It is established that both terminals are VoIP-enabled. The
signaling is therefore transmitted with the connection data,
whereupon the VoIP connection is then set up. The signaling data is
thus sent on the basis of the successful preliminary signaling. In
other words, the connection data is sent only if a VoIP connection
can indeed also be set up or is being set up by all the terminals
involved.
[0018] In another development, a code is transmitted from the first
terminal to the second terminal via the first telephone connection
and from the second terminal back to the first terminal via the
second telephone connection. The code is tested in the first
terminal before the first telephone connection is cleared and/or
before the second telephone connection is used, i.e. before
switching takes place. If the code is not correct, then the first
telephone connection shall continue to be used. For example, a
VoIP-enabled telephone and a VoIP-enabled computer could be located
on the side of the first terminal. By testing the code, it can be
determined in the first terminal whether the VoIP connection has
been set up for the correct device.
[0019] In an alternate development, a code is transmitted from the
first terminal to the second terminal via the first telephone
connection, and subsequently from the first terminal to the second
terminal via the second telephone connection. The code is tested in
the second terminal before the first telephone connection is
cleared and/or before the second telephone connection is used. This
serves in the same way as in the aforementioned further embodiment
to determine whether the VoIP connection has been set up for the
correct device.
[0020] In an alternate development, a code is transmitted from the
second terminal to the first terminal via the first telephone
connection, and subsequently from the second terminal to the first
terminal via the second telephone connection. The code is tested in
the first terminal before the first telephone connection is cleared
and/or before the second telephone connection is used. This serves
in the same way as in the aforementioned further embodiment to
determine whether the VoIP connection has been set up for the
correct device.
[0021] In an alternate development to be used, a code is
transmitted from the second terminal to the first terminal via the
first telephone connection and from the first terminal back to the
second terminal via a second telephone connection.
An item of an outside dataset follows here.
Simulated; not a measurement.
{"formula": "Na3NiH5", "space_group": "Cmcm", "property": "elastic stiffness", "method": {"name": "r²SCAN, from the stresses under strains of about 1% with the atoms relaxed, at 0 K", "program": "dft", "known_error": "In our tests of r²SCAN on semiconductors and insulators without moments, the bulk modulus was typically 6% from the measured one (167 crystals), and the shear modulus 4%, mostly too high (57)."}, "notes": ["The constants are the independent ones, in Voigt's notation, with x along a and y in the plane of a and b.", "The first three moduli are a polycrystal's, as Hill's means of Reuss's and Voigt's bounds, and they give the sound speeds and the Debye temperature. The hydrostatic bulk modulus is a single crystal's, in the limit of zero pressure. The minimum conductivity is Cahill's estimate of what vibrations alone would carry in the same solid fully disordered, at high temperature, and isn't the crystal's.", "An elastically stable crystal can still have unstable vibrations."], "structure": {"cell": {"a": 7.536, "b": 6.89, "c": 7.402}, "sites": [["Na", "4c", 0, 0.1723, 0.25], ["Na", "8e", 0.2919, 0, 0], ["Ni", "4c", 0, 0.7472, 0.25], ["H", "4c", 0, 0.5069, 0.25], ["H", "8f", 0, 0.2048, 0.5494], ["H", "8g", 0.2002, 0.7722, 0.25]], "relaxed_in": "r²SCAN", "starting_structure": "a calculated one from the Open Quantum Materials Database"}, "values": {"bulk_modulus_GPa": 33.3, "shear_modulus_GPa": 22.7, "young_modulus_GPa": 55.5, "poisson_ratio": 0.22, "elastically_stable": true, "elastic_constants_GPa": {"C11": 53.7, "C12": 19.4, "C13": 15.6, "C22": 61.9, "C23": 20.2, "C33": 77.0, "C44": 26.1, "C55": 24.7, "C66": 18.6}, "density_g_per_cm3": 2.29, "hydrostatic_bulk_modulus_GPa": 33.0, "bulk_modulus_bounds_GPa": [33.0, 33.7], "shear_modulus_bounds_GPa": [22.4, 23.0], "universal_anisotropy_index": 0.17, "bulk_over_shear_modulus": 1.47, "young_moduli_along_x_y_z_GPa": [46.4, 52.0, 68.6], "linear_compressibilities_along_x_y_z_per_TPa": [12.9, 9.55, 7.87], "longitudinal_sound_speed_km_per_s": 5.27, "transverse_sound_speed_km_per_s": 3.15, "mean_sound_speed_km_per_s": 3.48, "debye_temperature_K": 471, "minimum_lattice_thermal_conductivity_W_per_m_K": 1.3}, "ground_state": {"method": "r²SCAN", "program": "dft", "energy_above_hull_meV_per_atom": 9, "magnetic_order": "none"}, "notes_on_the_results": {"notes": ["The remaining notes are on the crystal's structure and ground state.", "At its size, the gap in r²SCAN is typically 20 to 40% too narrow, by our tests, and can be under half the real one."]}, "run_times": {"this_property": ["r²SCAN relaxation in a fixed cell for the elastic constants, 7 runs (18 atoms, 256 k-points): from 9 s (2 steps) to 26 s (5 steps) on 16 vCPUs (AMD EPYC), summing to 2.3 min."]}}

The code is then
likewise tested, in particular in the second terminal before the
first telephone connection is cleared and/or before the second
telephone connection is used. The first telephone connection is for
example cleared from the first terminal or from the second
terminal. The code is for example a programmed device identifier, a
processor code, or the like. In the case where the terminal
represents a PBX (Private Branch Exchange), a code of the
respective terminal (for example, the IPUI (Integrated Portable
User Identity) of a DECT mobile part) can for example be used as
device identifier.
[0022] In another development, the signaling is generated
automatically in the space of less than one second or less than 500
or less than 100 milliseconds after setting up a voice connection
of the first telephone connection. Using this measure firstly makes
it possible if necessary to change to the VoIP connection at a very
early point in time, and secondly a signaling perceived as a
disturbance possibly takes place at the beginning of the call
instead of in the middle of the call and for this reason is
therefore found to be less disturbing.
[0023] In another development, the signaling takes place via the
following:
[0024] DTMF (Dual Tone Multiple Frequency) in the voice
channel,
[0025] FSK (Frequency Shift Keying) in the voice channel, or
[0026] signaling via a control channel, for example per UUS
(User-to-User Signaling) in the ISDN.
[0027] The kinds of signaling mentioned are in any event often
present in the terminals, so that they can be adapted in a simple
manner to carry out the method or one of its further
embodiments.
[0028] In another development, the packet-switched network operates
in accordance with the Internet Protocol so that the second
telephone connection is established in particular on a higher
protocol layer than the Internet protocol layer. In a development,
the circuit-switched telephone network switches through lines, as
is the case with a similar telephone network, or voice channels, as
is for example the case with a digital telephone network or with a
mobile radio network.
[0029] Also described below are apparatuses, which are suitable for
carrying out the method or one of its embodiments. For this reason,
the above-mentioned technical effects also apply to the
apparatuses.
BRIEF DESCRIPTION OF THE DRAWINGS
[0030] These and other aspects and advantages will become more
apparent and more readily appreciated from the following
description of the exemplary embodiments, taken in conjunction with
the accompanying drawings of which:
[0031] FIG. 1 is a block diagram of a telecommunications
network,
[0032] FIG. 2 is a signal timing diagram of the signaling flow
between two telephones in accordance with a first exemplary
embodiment, and
[0033] FIG. 3 is a signal timing diagram of the signaling flow
between two telephones in accordance with a second exemplary
embodiment.
DETAILED DESCRIPTION OF THE PREFERRED EMBODIMENT
[0034] Reference will now be made in detail to the preferred
embodiments, examples of which are illustrated in the accompanying
drawings, wherein like reference numerals refer to like elements
throughout.
[0035] FIG. 1 shows a telecommunications network 10, which contains
a circuit-switched network 12 and a packet-switched network 14. The
circuit-switched network is for example as follows:
[0036] an ISDN network,
[0037] an analog telephone network,
[0038] a PSTN network (Public Switched Telephone Network).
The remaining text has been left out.